Aggregate volumes growth seems to be driven by light distillates, petrol and LPG. Upturn in the automobile industry, we reckon, is likely to have triggered higher consumption of petrol and diesel. Focused efforts by industry has led to LPG replacing kerosene, as domestic fuel of choice. LPG has been registering double digit growth over the past three years. Industry has introduced a 5 kg LPG cylinder to penetrate the rural market. The lubricants business, which is dependent on the automobile sector and contributes a larger share to operating profits, has registered an impressive 19% YoY growth in 1HFY03. We reckon, depressed airline industry, shift in domestic fuel preference and sluggish industrial growth is likely to have affected offtake of ATF, kerosene and heavy distillates respectively, which is likely to have affected domestic volumes. With improving marketing margins, volumes have been driven by products purchased for re-sale, which have increased 12.2% YoY in 2QFY03.
Blended realisations have incresed by an estimated 3.3% YoY in 2QFY03, which are likely to have been pulled down by ATF and heavy distillate prices due to considerable weakening in the global economy. Petrol and diesel prices rose by an estimated Rs 1.3/ litre and Rs 1.9/ litre during the quarter. We reckon, revision in the vehicular fuel prices is likely to have grossed BPCL an incremental Rs 4.2 bn for the concerned period. That said, raw material cost has spiraled, especially considering the 1.3% YoY decline in throughput, by 35% in 2QFY03. International crude oil prices (Brent blend), although rising over 2002, are higher by an average 6.1% over the same period last year. Considering the weak global economy and firm feedstock prices, we reckon, refining margins continue to remain thin while marketing margins are likely to have improved. Operating margins have been supported by inventory gains and provisions for reimbursement of subsidy against LPG and kerosene. In 2QFY03, BPCL has written off bad debts of Rs 834 m towards supply of naphtha to Nocil.
Interest expense has been declining over the past two quarters. The company could have taken advantage of softer interest rates by refinancing debt. Also, as mentioned in our 1QFY03 report, the company has received funds from the Government in lieu of LPG and kerosene subsidy. On pro-rata basis, estimated amount of funds received for first five months of FY03 was Rs 3.8 bn. Reimbursement of subsidy will have improved cash flows reducing working capital requirements. Depreciation charges, similar to 1QFY03, are higher due to increase in procurement of LPG cylinders. To put in perspective the rise in procurement, cylinder depreciation rate has been reduced from 100% to 80% from FY03.

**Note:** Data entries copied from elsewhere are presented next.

Computed properties of Be4CdZn3Se8 (P3m1)

Be4CdZn3Se8 was built from Be4CdZn3Te8 (P3m1; itself made from ZnTe by substitution) by replacing Te by Se.

We optimised the atoms and lattice with plane-wave r2SCAN in our DFT code, keeping the symmetry. We then ran the hybrid HSE06 (VASP) on the result.

Computing times, on virtual CPUs of a shared AMD EPYC server
Method | k-points | One run
r2SCAN (our DFT code) | 7×7×1 | 89 s on 1 CPU
rSCAN (GPAW) | 7×7×1 | not given
PBEsol0 (our DFT code) | 4×4×1 | 1.7 min on 2 CPUs
HSE06 (VASP) | 4×4×1 | not given
One run is the wall time to compute the 16-atom cell from scratch, at fixed geometry with those k-points, plus any analysis of its bands, orbitals and charges, which differs between methods.

For the thermal conductivity, force constants were fitted to randomly displaced supercells, with k-meshes of their own, for the phonons' Boltzmann equation with three-phonon, four-phonon and isotope scattering. The crystal is perfect, ordered and at its 0 K volume, and conduction and scattering by electrons are left out. With r2SCAN or PBEsol, half of about 90 measured crystals came within a fifth and nine in ten within a factor of 2, not counting the softest and most anharmonic, for which no value is given. A random alloy can conduct several times less than an ordered one, and tens of times less if its masses differ widely. A learned potential lacks long-range dipole forces, and is typically 10 to 25% from DFT.

The crystal is trigonal (P3m1). Its primitive cell in POSCAR format:
Be4CdZn3Se8
1.0
3.8478 0 0
-1.9239 3.3323 0
0 0 25.7185
Be Zn Cd Se
4 3 1 8
Direct
0.3333 0.6667 0.9995
0.6667 0.3333 0.375
0.6667 0.3333 0.6196
0.6667 0.3333 0.885
0.6667 0.3333 0.1224
0.3333 0.6667 0.2532
0.3333 0.6667 0.4983
0.3333 0.6667 0.756
0.3333 0.6667 0.086
0.6667 0.3333 0.2167
0.3333 0.6667 0.348
0.6667 0.3333 0.4616
0.3333 0.6667 0.593
0.6667 0.3333 0.7058
0.3333 0.6667 0.8577
0.6667 0.3333 0.972

Band gap (eV): r2SCAN gives 2.10, HSE06 gives 2.57
Formation energy (eV/atom): r2SCAN gives −0.810
Volume per atom (Å³): r2SCAN gives 20.61
Mean lattice thermal conductivity at 300 K (W/(m K)): r2SCAN gives 10.3

In r2SCAN the gap is direct; the valence edge is mainly Se p. LDA in the program GPAW disagrees on the band gap, giving 1.35 eV. Local-orbital PBEsol+D3(BJ) in the program GPAW disagrees on the band gap, giving 1.40 eV.

At 0 K, r2SCAN finds no imaginary vibration at the zone centre.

At the end of first quarter, the BPCL scrip was quoting at Rs 297 on a multiple of 9.1x 1QFY03 annualised earnings. Currently, the scrip quotes at Rs 185 and is trading on a multiple of 4.9x 1HFY03 annualised earnings. Prior to build up of disinvestment expectations, BPCL historically traded in a band of 3x-6x earnings. We do not expect a sharp fall in international crude and petro prices therefore inventory gains are likely to accrue for rest of the year. Also, steady reimbursement of subsidy will support margins.